:: PROBLEM DESCRIPTION ::
All that should appear is the run of lines from the one containing "## rhombohedral Ge3Ga2Te6" through the end of the records, each repeated exactly.

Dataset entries
★ ★ ★ ★ ★ ★ ★

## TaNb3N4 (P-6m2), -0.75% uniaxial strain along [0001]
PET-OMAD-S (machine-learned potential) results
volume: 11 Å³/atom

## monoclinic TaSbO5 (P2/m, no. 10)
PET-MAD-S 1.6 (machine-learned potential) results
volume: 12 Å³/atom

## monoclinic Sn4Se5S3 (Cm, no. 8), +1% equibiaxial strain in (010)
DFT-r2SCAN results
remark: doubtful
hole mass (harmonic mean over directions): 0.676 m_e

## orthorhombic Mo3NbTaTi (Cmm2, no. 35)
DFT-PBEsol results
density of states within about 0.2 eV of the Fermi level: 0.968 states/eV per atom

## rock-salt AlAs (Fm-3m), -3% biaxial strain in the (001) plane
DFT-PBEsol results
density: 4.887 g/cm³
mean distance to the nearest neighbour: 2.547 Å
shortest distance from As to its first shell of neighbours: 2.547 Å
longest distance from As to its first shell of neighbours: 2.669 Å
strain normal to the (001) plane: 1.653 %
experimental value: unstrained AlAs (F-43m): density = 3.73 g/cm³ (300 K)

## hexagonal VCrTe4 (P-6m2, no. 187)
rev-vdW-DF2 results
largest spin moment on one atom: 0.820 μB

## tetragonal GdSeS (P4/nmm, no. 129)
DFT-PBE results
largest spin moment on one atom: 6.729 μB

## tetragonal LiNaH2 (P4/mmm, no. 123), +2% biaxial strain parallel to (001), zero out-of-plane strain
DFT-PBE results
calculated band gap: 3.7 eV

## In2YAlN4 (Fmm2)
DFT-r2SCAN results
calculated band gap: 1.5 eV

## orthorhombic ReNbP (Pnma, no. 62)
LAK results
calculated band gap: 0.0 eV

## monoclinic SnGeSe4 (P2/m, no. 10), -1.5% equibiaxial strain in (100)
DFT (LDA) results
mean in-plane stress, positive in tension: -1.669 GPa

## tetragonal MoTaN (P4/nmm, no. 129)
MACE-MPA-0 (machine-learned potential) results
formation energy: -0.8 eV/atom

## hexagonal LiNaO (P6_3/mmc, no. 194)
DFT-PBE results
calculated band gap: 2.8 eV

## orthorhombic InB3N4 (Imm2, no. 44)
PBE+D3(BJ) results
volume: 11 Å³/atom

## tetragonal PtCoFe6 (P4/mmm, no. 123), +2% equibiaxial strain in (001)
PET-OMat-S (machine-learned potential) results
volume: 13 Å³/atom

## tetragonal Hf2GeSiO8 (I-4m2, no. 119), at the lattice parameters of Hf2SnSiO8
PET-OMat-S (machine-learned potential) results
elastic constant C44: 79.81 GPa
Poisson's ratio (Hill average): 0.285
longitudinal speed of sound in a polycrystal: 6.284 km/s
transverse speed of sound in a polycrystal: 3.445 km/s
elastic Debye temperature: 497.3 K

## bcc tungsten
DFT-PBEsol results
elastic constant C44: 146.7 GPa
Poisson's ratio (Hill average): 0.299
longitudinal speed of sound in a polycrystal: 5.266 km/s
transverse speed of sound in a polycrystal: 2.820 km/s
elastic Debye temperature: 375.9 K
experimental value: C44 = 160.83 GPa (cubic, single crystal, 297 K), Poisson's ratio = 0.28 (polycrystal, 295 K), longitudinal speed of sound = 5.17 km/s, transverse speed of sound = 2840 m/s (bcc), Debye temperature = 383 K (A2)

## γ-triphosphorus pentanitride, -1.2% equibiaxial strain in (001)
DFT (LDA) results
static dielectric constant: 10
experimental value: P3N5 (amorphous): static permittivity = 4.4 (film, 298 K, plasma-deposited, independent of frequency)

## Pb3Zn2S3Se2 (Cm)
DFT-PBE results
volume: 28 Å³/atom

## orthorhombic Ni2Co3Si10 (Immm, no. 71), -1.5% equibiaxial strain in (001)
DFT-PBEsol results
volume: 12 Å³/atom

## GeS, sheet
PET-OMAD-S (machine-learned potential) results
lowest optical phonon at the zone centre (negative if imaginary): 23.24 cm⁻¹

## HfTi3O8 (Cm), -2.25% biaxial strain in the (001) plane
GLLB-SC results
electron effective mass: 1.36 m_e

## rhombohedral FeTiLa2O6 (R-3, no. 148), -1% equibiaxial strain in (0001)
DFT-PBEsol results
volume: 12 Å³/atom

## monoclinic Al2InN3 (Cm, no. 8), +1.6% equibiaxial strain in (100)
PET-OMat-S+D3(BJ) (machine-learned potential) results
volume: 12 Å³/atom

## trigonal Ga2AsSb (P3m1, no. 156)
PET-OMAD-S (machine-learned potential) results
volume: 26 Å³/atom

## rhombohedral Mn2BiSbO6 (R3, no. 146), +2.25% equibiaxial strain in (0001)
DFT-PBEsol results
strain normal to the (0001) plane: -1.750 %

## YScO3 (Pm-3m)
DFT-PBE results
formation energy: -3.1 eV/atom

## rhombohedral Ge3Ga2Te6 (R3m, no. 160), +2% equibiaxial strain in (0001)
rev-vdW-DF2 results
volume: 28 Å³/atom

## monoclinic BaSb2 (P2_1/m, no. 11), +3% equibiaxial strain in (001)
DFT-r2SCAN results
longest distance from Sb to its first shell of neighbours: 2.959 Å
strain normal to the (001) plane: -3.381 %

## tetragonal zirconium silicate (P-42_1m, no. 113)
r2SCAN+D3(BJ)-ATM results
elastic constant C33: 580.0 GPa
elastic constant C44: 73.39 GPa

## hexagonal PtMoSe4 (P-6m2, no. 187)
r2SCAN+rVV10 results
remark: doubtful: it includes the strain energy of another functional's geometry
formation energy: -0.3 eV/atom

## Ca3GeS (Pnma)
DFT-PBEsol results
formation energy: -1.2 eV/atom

★ ★ ★ ★ ★ ★ ★

:: YOUR SOLUTION ::
## rhombohedral Ge3Ga2Te6 (R3m, no. 160), +2% equibiaxial strain in (0001)
rev-vdW-DF2 results
volume: 28 Å³/atom

## monoclinic BaSb2 (P2_1/m, no. 11), +3% equibiaxial strain in (001)
DFT-r2SCAN results
longest distance from Sb to its first shell of neighbours: 2.959 Å
strain normal to the (001) plane: -3.381 %

## tetragonal zirconium silicate (P-42_1m, no. 113)
r2SCAN+D3(BJ)-ATM results
elastic constant C33: 580.0 GPa
elastic constant C44: 73.39 GPa

## hexagonal PtMoSe4 (P-6m2, no. 187)
r2SCAN+rVV10 results
remark: doubtful: it includes the strain energy of another functional's geometry
formation energy: -0.3 eV/atom

## Ca3GeS (Pnma)
DFT-PBEsol results
formation energy: -1.2 eV/atom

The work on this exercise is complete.